For different reasons, I realized and was forced to take note of this week, I also almost didn’t have another birthday a few years ago.


As I’m sure several of you who frequent this blog know, I’ve done quite a bit of reflection and writing on my past dealings with suicidal ideation. I’ve written about coping mechanisms for anxiety and depression, simple narratives of what my experience with mental illness has been just for the purpose of letting others know they’re not alone – I haven’t been very reserved (in the past year, at least) about my mental health and past experiences.


But it wasn’t until recently I thought of it this way.


I almost didn’t have another birthday.


The calendar of my life almost ended not long after I turned 23.


Thinking about that also made me really take stock of what I actually enjoy about celebrating getting older every year.

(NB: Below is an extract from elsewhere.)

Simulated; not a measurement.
{"formula": "NaZnGaBr4", "space_group": "P2_1/m", "property": "refractive index and optical absorption", "method": {"name": "r²SCAN+rVV10 by independent particles, moved to HSE06's gap, without excitons, local fields, phonons or spin–orbit coupling", "program": "dft", "known_error": "In our tests on 54 crystals with direct gaps over 1.2 eV, it missed the refractive index measured below the gap by 3% on average, while Abbe numbers were about a quarter too high, and absorption near the edge was often only half the measured."}, "notes": ["The onsets share the error of HSE06's gap. In our tests on 31 oxides and halides of Zn, Cd, Ga, In, Ge, Sn or Sb, HSE06's gap was nearly always narrower than the measured one, by 0.55 eV on average.", "Coordinates of k are in the reciprocal axes of the conventional cell.", "The remaining notes are on the crystal's structure and ground state.", "The gap of a halide in r²SCAN+rVV10 is typically 25 to 35% too narrow, by our tests."], "structure": {"cell": {"a": 6.948, "b": 7.258, "c": 8.222, "beta": 107.19}, "sites": [["Na", "2e", 0.2295, 0.25, 0.0639], ["Zn", "2e", 0.7642, 0.25, 0.1901], ["Ga", "2e", 0.231, 0.25, 0.5697], ["Br", "2e", 0.5688, 0.25, 0.3832], ["Br", "2e", 0.5554, 0.25, 0.8993], ["Br", "4f", 0.002, 0.0055, 0.7616]], "relaxed_in": "r²SCAN+rVV10", "starting_structure": "a calculated one from the Alexandria database"}, "values": {"refractive_index_at_long_wavelengths": 1.99, "electronic_permittivity": 3.96, "refractive_index_at_589_nm": 2.06, "refractive_index_at_589_nm_by_polarisation": {"along b": 2.0, "at 8° from a": 2.07, "nearly perpendicular to the ab plane": 2.12}, "birefringence_at_long_wavelengths": 0.104, "birefringence_at_589_nm": 0.123, "abbe_number": 19, "onset_of_direct_absorption_at_1_per_μm_eV": 4.23, "onset_above_band_gap_eV": 0.24, "onset_of_direct_absorption_at_10_per_μm_eV": 4.53, "direct_absorption_at_589_nm_per_μm": 0, "efficiency_of_an_ideal_solar_cell_0.5_μm_thick_by_direct_absorption_percent": 0.0}, "ground_state": {"method": "r²SCAN+rVV10", "program": "dft", "energy_above_hull_meV_per_atom": 78, "magnetic_order": "none"}, "notes_on_the_results": {"notes": ["Every transition is moved up by 0.51 eV, which makes the least direct gap 4.21 eV, as in HSE06. The band gap in HSE06 is 3.99 eV, and without phonons nothing is absorbed between the two.", "The transition across r²SCAN+rVV10's least direct gap, at the zone-boundary point k = (0, 0, 0.5), is allowed: its Kane energy 2|p|²/m is 2.82 eV, as a mean over polarisations.", "Some polarisation reaches 1 per μm at 4.21 eV, and at 4.57 eV all of them do, a spread of 0.36 eV. The first polarisation lies at 3° from c and the last along b, 90° apart.", "Up to 11 eV, the mean ε₂, smoothed by 0.1 eV, has peaks of 6.1 at 5.1 eV, 6.1 at 5.6 eV and 4.5 at 9.5 eV."]}, "run_times": {"this_property": ["HSE06 single point with band energies (14 atoms, 18 k-points, bands at 8 k-points): 23 s on 16 vCPUs (Intel Xeon).", "r²SCAN+rVV10 single point with independent-particle optics (14 atoms, 48 k-points, 24-point k-mesh for the optics, 133 bands, k·p interpolation between the k-points): 87 s on 4 vCPUs (Intel Xeon).", "r²SCAN+rVV10 single point with independent-particle optics (14 atoms, 48 k-points, 1 k-point for the optics, 35 empty bands): 43 s on 4 vCPUs (Intel Xeon).", "Together these used 15 vCPU-minutes."]}}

As nice as getting is, it’s not really the presents. It’s the QT, the practically forced time for self-reflection, and in recent years it’s really made me stop and think about those people I spend QT with, who’ve traveled another year on my journey with me and are now celebrating another year of having me in their world.


Hell, I may just start making my birthday a day to give gifts to those people. Maybe JC’s spirit has rubbed off on me as a child of the advent season.


All I know is that this year I feel especially grateful to have had the last 26 birthdays, and to have several caring and wonderful people in my life to celebrate with. Those people are who make life worth living and make birthdays worth celebrating.